Let Them Not Eat: The Christian Path to Worthiness

Abby Zimet

The GOP House's slashing $40 billion in food stamps for 48 million Americans suffering from "food insecurity" - the current tragi-comic euphemism for being hungry - is heinous enough, but it becomes just the tip of the brutal iceberg when seen in a broader context best exemplified by North Dakota's Rep. Kevin Cramer - who answered a constituent challenging him with the Bibilical quote, "If anyone is not willing to work, let him not eat," and whose district has received $10.4 billion in agricultural subsidies, the most of anyone in the country. Such gross hypocrisy, coupled with what the New York Times calls "supreme indifference, is common.

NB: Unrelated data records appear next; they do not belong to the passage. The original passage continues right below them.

[rev-vdW-DF2] CH2NH adsorbed on Al-terminated γ-TiAl(110) (remark: this method missed its lab check): adsorption energy (negative if bound) = -1.64 eV, formation energy (against CH4(g), NH3(g) and H2(g)) = 0.77 eV
[PBEsol] SrTiO3 with the perovskite structure, (111) film at -3% biaxial strain, space group C2/m (remark: not checked against measurements): strain energy relative to the stress-free cell = 116.0 meV per formula unit, mean in-plane stress (positive if tensile) = -11.3 GPa
[r2SCAN with HSE06 band edges] sapphire (Al2O3), Rh-for-Al substitution (Rh_Al), with the pure elements as reservoirs (remark: not checked against measurements): formation energy with Fermi level in mid gap = 6.64 eV, most stable charge with Fermi level in mid gap = 0.00 e
[r2SCAN+rVV10] Y adatom on free-standing monolayer 2H-MoS2 (remark: such values missed their lab check): transition level above valence band (+2/+1) = 0.23 eV, transition level below conduction band (+2/+1) = 1.54 eV, transition level relative to the vacuum level (+2/+1) = -5.93 eV
[rev-vdW-DF2] octafluorocyclobutane adsorbed on bare θ-TaN(0001), ending in Ta, coverage 1.12 per nm², reacted: split into C4F6 (unbound) and 2 × F (on Ta), 2 C-F bonds opened (remark: the same calculation in r2SCAN+rVV10 missed its lab check; the surface is metastable, as it has a lower form; other products may be lower): reactive adsorption energy from the gas (negative if exothermic) = -4.72 eV
[rev-vdW-DF2 on r2SCAN+rVV10 geometries] borophosphosilicate glass with three B and two P to 14 Si (modelled as Si28B6P4O75), one NH3 molecule (remark: not checked against measurements; the glass is a bond-switching model; in some cells a structure isn't fully relaxed): solution energy at the lowest site (from the free gas, negative if bound, median over 5 cells) = -0.99 eV
[rev-vdW-DF2] hydroxylated MgO(111), with 13.1 bridging OH per nm², band of the O-H stretch of weakly hydrogen-bonded OH bonded to three Mg (3 modes per cell) at the reacting site after the step O-H* + SiMe3(NMe2) → O-SiMe3* + HNMe2, 0.9 nm² cell (remark: such values missed their lab check in r2SCAN+rVV10; the product may have lower forms): harmonic wavenumber (intensity-weighted mean) = 3814 cm-1
[r2SCAN+rVV10] bare Ru(0001), reaction HfI4 → HfI3* + I* at a full inhibitor layer of pyridine (bound by pyridine → pyridine*; 2.5 per nm²), 1.57 nm² cell (remark: not checked against measurements; the inhibitors move aside, over an unknown barrier): reaction energy (from the separated reactants to the adsorbed products) = -1.76 eV
[r²SCAN] missing O atom near the interface of amorphous Al2O3 with amorphous In3GaZn2O8, 0.4 Å into the amorphous In3GaZn2O8 from interface 1, total charge 0, reaction: the O vacancy + H2 → 2 H on its cations (remark: one path at one site in one model; not checked against measurements): forward barrier = 0.74 eV, reverse barrier = 1.29 eV, reaction energy (final less initial state) = -0.54 eV
[rev-vdW-DF2//r2SCAN+rVV10] pristine Cu(111), reaction Hf(NMe2)4 → C8H23HfN4* + H* (by C-H scission; Hf(NMe2)4 = tetrakis(dimethylamido)hafnium) at a full inhibitor layer of hexanethiol (bound by HexSH → C6H13S* + ½ H2; 6.1 per nm²), 1.48 nm² cell (remark: not checked against measurements; a surface atom is drawn up, over an unknown barrier; an inhibitor lifts off the surface, over an unknown barrier; from a constrained structure, not a true saddle; includes a rearrangement of the surface): transition-state energy (relative to the separated reactants) = 3.32 eV, activation barrier (from the adsorbed state) = 3.71 eV
[HSE06 on r2SCAN geometries] amorphous InGaZnO4 with a low mass density of 5.24 g cm⁻³, H atom (neighbours Ga at 1.69 Å (which has 4 O), Ga at 1.85 Å (4 O); nearest O at 2.60 and 2.79 Å) at an O vacancy holding two H (charge +2; as one H on metal and a hydroxyl; the missing O was bonded to 2 Ga and 1 Zn; nearest metals Ga at 1.9 Å, Ga at 1.9 Å, Zn at 2.6 Å, In at 3.6 Å and Ga at 3.8 Å) (remark: such values missed their lab check, which had only other elements; a learned potential made the glass): quadrupole coupling C_Q of ²H = 0.076 MHz, field-gradient asymmetry η = 0.10
[LC-ωPBE-D3(BJ)/SMD//B3LYP-D4] the aqueous cleavage of the Si-Si bond of SiH2(OH)-SiF3 (a cluster model of silicon) by water, 3 further explicit waters, in pure water, associative path (remark: this method missed its lab check; in ωB97M-V/SMD it lies below a neighboring minimum, so is no barrier from that side): Gibbs energy of the second transition state relative to the separated reactants (H transfer, 25 °C) = 45.5 kJ/mol, Gibbs energy of the third transition state relative to the separated reactants (Si-Si breaks, 25 °C) = 61.7 kJ/mol, Gibbs energy of the fourth transition state relative to the separated reactants (2 H transfers, 25 °C) = 34.9 kJ/mol
[ωB97M-V//ωB97X-D3(BJ)] dissociative electron ionisation of an isolated SiHCl molecule into SiH⁺, atomic chlorine and 2 outgoing electrons (remark: not checked against measurements): thermochemical threshold energy at 0 K = 12.24 eV
[BEEF-vdW on rescaled rev-vdW-DF2 geometries] Ti in place of one Si atom 5.0 Å below the Ni/Si-terminated NiSi(010) surface, axes b < a < c (remark: the same calculation in rev-vdW-DF2 missed its lab check on pure metals): substitution energy (Ti taken from solid Ti, Si returned to solid Si) = 0.73 eV
[RPBE//rev-vdW-DF2] Hf(NH2)I4* → Hf(HI)(NH)I3* on Hf/N-terminated HfN(100) (remark: the program warned about an electronic state): activation barrier from the adsorbed reactant = 1.53 eV
[transition-state theory on optB88-vdW//r2SCAN+rVV10] monoclinic ZrO2(-111), hydroxylated (4.5 bridging OH per nm²), reaction O-H* + MoO2Cl2 → O-MoO2Cl* + HCl at a full inhibitor layer of butanethiol (bound by BuSH + OH* → C4H9S* + H2O; 3.0 per nm²), less one molecule per cell,, 1.33 nm² cell, gas at 10 Pa (remark: not checked against measurements; from a constrained structure, not a true saddle; the products lie above the transition state; the separated products may be too high; with estimated vibrations): log10 of the net rate per site in s⁻¹, ignoring competing reactions (250 °C) = 0.9, log10 of the net rate per site in s⁻¹, ignoring competing reactions (400 °C) = 3.7, log10 of the net rate per site in s⁻¹, ignoring competing reactions (550 °C) = 3.7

Here and here are the many other right-wing creeps who don't want to give any help to poor, old, young, sick, disabled or hungry people but are themselves happy to be on the generous dole; here's a breakdown on how the rest of us pay $6,000 a year to subsidize big business; here's an idiot congressman whining about having to make do with his paltry $175,000 salary; and here's a lobbyist for the right-wing Family Research Council proclaiming there's "nothing more Christian" than making people go hungry in order to ensure "they are participants in their own upliftment and empowerment...there within lies the path to a sense of worthiness." Finally, a deft acknolwedgement that Republicans are now overtly waging a class war, just not the one most of us wanted.